Maybe I’m missing something, but I think you could already do that. Multiple devices and multiple directories can be synced. I don’t know if there is a limit. Of course any data would need to be encrypted before being synced. And if any involved users want their ip’s hidden, they would need to use a vpn or whatever they like.

Also, I was out and about and had Syncthing set to sync over wifi only. Maybe it starts trying to sync when some open wifi is in range, because it was launching in the background once in a while. I noticed that there is a setting for having it sync on specified wifi networks though. Also there is a switch for turning sync on/off per folder in the Devices tab, and a force start switch in the status tab. I think it’ll take a little playing around to find what is most useful, but probably just using the force start will work for me. Get the files I need, then switch it back to following run conditions.

Also, I became aware of Aurora Droid today. It is an alternative client to F-droid for the F-droid repository. Searching in the F-droid client is pretty bad, and Aurora Droid fixes that. Site search seems fine, so I could have just as well used that and stuck to F-droid for downloading apps though.

Still waiting around on Pinephone to get far along enough to go for it. I hung out for a bit on the Pinephone chat and asked some questions a while back. It definitely still isn’t ready for daily use.

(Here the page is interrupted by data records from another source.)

Relaxed structures from a DFT study of these cases:
- Si in place of one Ir atom in the top plane of the Ir(100) surface
- Si in place of one Ir atom 1.8 Å below the Ir(100) surface
- Si in place of one Ir atom 3.8 Å below the Ir(100) surface

They can include metastable forms, forms that only their symmetry keeps from distorting, and reference structures, such as a clean host or a free molecule. Many lattices were held, and may come from another functional. Learned potentials proposed many of the starting structures, and made any amorphous part.

A slab (47 Ir and 1 Si atoms), relaxed in rev-vdW-DF2 with the first 16 atoms held:
48
Lattice="7.7231 0 0 0 7.7231 0 0 0 23.2" pbc="T T F"
Ir 1.931 0 5.5
Ir 5.792 0 5.5
Ir 0 1.931 5.5
Ir 3.862 1.931 5.5
Ir 1.931 3.862 5.5
Ir 5.792 3.862 5.5
Ir 0 5.792 5.5
Ir 3.862 5.792 5.5
Ir 0 0 7.431
Ir 3.862 0 7.431
Ir 1.931 1.931 7.431
Ir 5.792 1.931 7.431
Ir 0 3.862 7.431
Ir 3.862 3.862 7.431
Ir 1.931 5.792 7.431
Ir 5.792 5.792 7.431
Ir 5.792 3.864 9.348
Ir 3.865 5.795 9.349
Ir 7.72 5.795 9.349
Ir 5.792 7.722 9.347
Ir 3.872 1.929 9.359
Ir 7.713 1.929 9.359
Ir 1.931 3.87 9.358
Ir 1.931 7.719 9.362
Ir 3.862 0.002 11.287
Ir 7.721 0.002 11.287
Ir 1.931 1.929 11.31
Ir 5.792 1.939 11.282
Ir 0.022 3.865 11.293
Ir 3.839 3.865 11.293
Ir 1.93 5.8 11.293
Ir 5.792 5.782 11.286
Ir 1.93 0.037 13.235
Ir 5.792 0.012 13.191
Ir 0.023 1.922 13.245
Ir 3.839 1.921 13.245
Ir 5.792 3.853 13.176
Ir 0.011 5.784 13.207
Ir 3.85 5.784 13.207
Ir 1.931 3.825 13.268
Ir 5.792 1.904 15.032
Ir 5.792 5.814 15.039
Ir 3.891 7.69 15.028
Ir 7.693 7.691 15.028
Ir 3.966 3.863 15.096
Ir 7.618 3.864 15.096
Ir 1.931 5.856 15.093
Si 1.93 3.6 16.113

A slab (47 Ir and 1 Si atoms), relaxed in rev-vdW-DF2 with the first 16 atoms held:
48
Lattice="7.7231 0 0 0 7.7231 0 0 0 23.2" pbc="T T F"
Ir 1.931 0 5.5
Ir 5.792 0 5.5
Ir 0 1.931 5.5
Ir 3.862 1.931 5.5
Ir 1.931 3.862 5.5
Ir 5.792 3.862 5.5
Ir 0 5.792 5.5
Ir 3.862 5.792 5.5
Ir 0 0 7.431
Ir 3.862 0 7.431
Ir 1.931 1.931 7.431
Ir 5.792 1.931 7.431
Ir 0 3.862 7.431
Ir 3.862 3.862 7.431
Ir 1.931 5.792 7.431
Ir 5.792 5.792 7.431
Ir 5.792 3.866 9.348
Ir 3.866 5.792 9.348
Ir 7.719 5.792 9.348
Ir 5.792 7.719 9.348
Ir 3.867 1.931 9.357
Ir 7.718 1.931 9.358
Ir 1.931 3.867 9.357
Ir 1.931 7.718 9.357
Ir 1.931 1.931 11.288
Ir 5.792 1.931 11.271
Ir 3.863 3.863 11.291
Ir 7.721 3.864 11.291
Ir 1.931 5.792 11.27
Ir 5.792 5.792 11.303
Ir 3.863 7.721 11.291
Ir 7.722 7.722 11.291
Ir 1.931 0.007 13.236
Ir 5.792 0.013 13.222
Ir 0.007 1.931 13.237
Ir 3.855 1.931 13.236
Ir 5.792 3.85 13.222
Ir 1.93 3.856 13.236
Ir 0.012 5.793 13.222
Ir 3.849 5.792 13.222
Si 1.931 1.932 14.997
Ir 5.792 1.931 15.062
Ir 3.872 3.872 15.069
Ir 7.712 3.872 15.069
Ir 1.93 5.793 15.062
Ir 5.792 5.793 15.062
Ir 3.872 7.713 15.069
Ir 7.713 7.713 15.069

A slab (47 Ir and 1 Si atoms), relaxed in rev-vdW-DF2 with the first 16 atoms held:
48
Lattice="7.7231 0 0 0 7.7231 0 0 0 23.2" pbc="T T F"
Ir 1.931 0 5.5
Ir 5.792 0 5.5
Ir 0 1.931 5.5
Ir 3.862 1.931 5.5
Ir 1.931 3.862 5.5
Ir 5.792 3.862 5.5
Ir 0 5.792 5.5
Ir 3.862 5.792 5.5
Ir 0 0 7.431
Ir 3.862 0 7.431
Ir 1.931 1.931 7.431
Ir 5.792 1.931 7.431
Ir 0 3.862 7.431
Ir 3.862 3.862 7.431
Ir 1.931 5.792 7.431
Ir 5.792 5.792 7.431
Ir 1.93 0 9.349
Ir 5.792 0 9.344
Ir 0.002 1.933 9.35
Ir 3.86 1.932 9.35
Ir 5.792 3.861 9.349
Ir 0.002 5.79 9.35
Ir 3.86 5.791 9.35
Ir 1.931 3.862 9.361
Ir 3.865 0 11.267
Ir 7.719 0 11.267
Ir 1.93 1.947 11.306
Ir 5.792 1.927 11.268
Ir 0.017 3.861 11.307
Ir 3.845 3.862 11.307
Ir 1.93 5.776 11.306
Ir 5.792 5.796 11.267
Ir 1.93 0 13.225
Ir 5.792 0 13.224
Ir 3.883 1.909 13.205
Ir 7.701 1.909 13.205
Si 1.93 3.861 13.241
Ir 5.792 3.862 13.225
Ir 3.883 5.814 13.205
Ir 7.7 5.814 13.205
Ir 1.93 1.983 14.996
Ir 0.052 3.861 14.996
Ir 3.807 3.861 14.996
Ir 1.93 5.739 14.995
Ir 0 0 15.054
Ir 3.861 0 15.053
Ir 5.792 1.931 15.053
Ir 5.792 5.792 15.054

A slab (47 Ir and 1 Si atoms), relaxed in rev-vdW-DF2 with the first 16 atoms held:
48
Lattice="7.7231 0 0 0 7.7231 0 0 0 23.2" pbc="T T F"
Ir 1.931 0 5.5
Ir 5.792 0 5.5
Ir 0 1.931 5.5
Ir 3.862 1.931 5.5
Ir 1.931 3.862 5.5
Ir 5.792 3.862 5.5
Ir 0 5.792 5.5
Ir 3.862 5.792 5.5
Ir 0 0 7.431
Ir 3.862 0 7.431
Ir 1.931 1.931 7.431
Ir 5.792 1.931 7.431
Ir 0 3.862 7.431
Ir 3.862 3.862 7.431
Ir 1.931 5.792 7.431
Ir 5.792 5.792 7.431
Ir 1.935 0 9.344
Ir 5.788 0 9.344
Ir 0 1.935 9.344
Ir 0 5.788 9.344
Ir 3.861 1.94 9.367
Ir 1.94 3.861 9.367
Ir 5.783 3.862 9.366
Ir 3.861 5.783 9.366
Si 3.862 3.863 11.243
Ir 0 0 11.277
Ir 3.861 0 11.285
Ir 1.924 1.924 11.282
Ir 5.799 1.924 11.281
Ir 0 3.862 11.285
Ir 1.924 5.799 11.282
Ir 5.799 5.799 11.282
Ir 1.931 0 13.229
Ir 5.792 0 13.229
Ir 0 1.931 13.228
Ir 3.861 1.956 13.209
Ir 1.955 3.862 13.208
Ir 5.767 3.862 13.208
Ir 0 5.792 13.23
Ir 3.861 5.768 13.209
Ir 0 0.001 15.048
Ir 3.861 0.001 15.038
Ir 0 3.862 15.038
Ir 3.861 3.862 15.05
Ir 1.929 1.93 15.053
Ir 5.793 1.93 15.053
Ir 1.93 5.793 15.053
Ir 5.793 5.794 15.053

Wrote myself a little bash script today called up3 for grabbing live music stuff from youtube. It uses youtube-dl, and so this just makes it less of a pain. Of course, with some small changes it could be used for whatever is available from youtube. Pretty trivial but maybe useful to one of you.

#!/bin/bash
# youtube-dl installation is required to use up3
# Change all paths throughout to your desired paths.
# Make script executable via the command:  chmod +x up3
# Add the script path to your .bashrc so that you can run it from any directory:  PATH=/home/user1/youtube_script/:$PATH
# Else run it from the script directory after saving there as up3 via:  ./up3
# It should stop if a command fails but no error checking.  :/
# Just enter up3 at a command line and follow the prompts

echo -e "Enter a youtube video url"
read url
echo -e "Enter a name for the output mp3 (.mp3 will be automatically appended)"
read name
cd /home/user1/Music/youtube_script/temp/ &&
youtube-dl -x --audio-format mp3 $url &&
mv -f *.mp3 /home/user1/Music/live/"$name".mp3 &&
echo "Success.  $name written to /home/user1/Music/live/"

Nice bit of time saving for you there, thanks for sharing!

Yeah, the PinePhone software side of things might have a bit to go. I watched a UBPorts (Ubuntu Touch) presentation a while back where they were saying they had a bit of work to do as well. They do spend quite a bit of energy on working around Android system things to get Ubuntu Touch onto general devices. Maybe they’d all be better just concentrating on pure Linux phones + a handful of more open devices.

Next year will be the year of Linux phone!! :slight_smile:

I really hope it is. I want to kick android to the curb for too many reasons.

youtube-dl has a serious throttling issue with YT recently. yt-dlp doesn’t have this problem - a 25 minute download of a 25 minute video went down to about 30 seconds.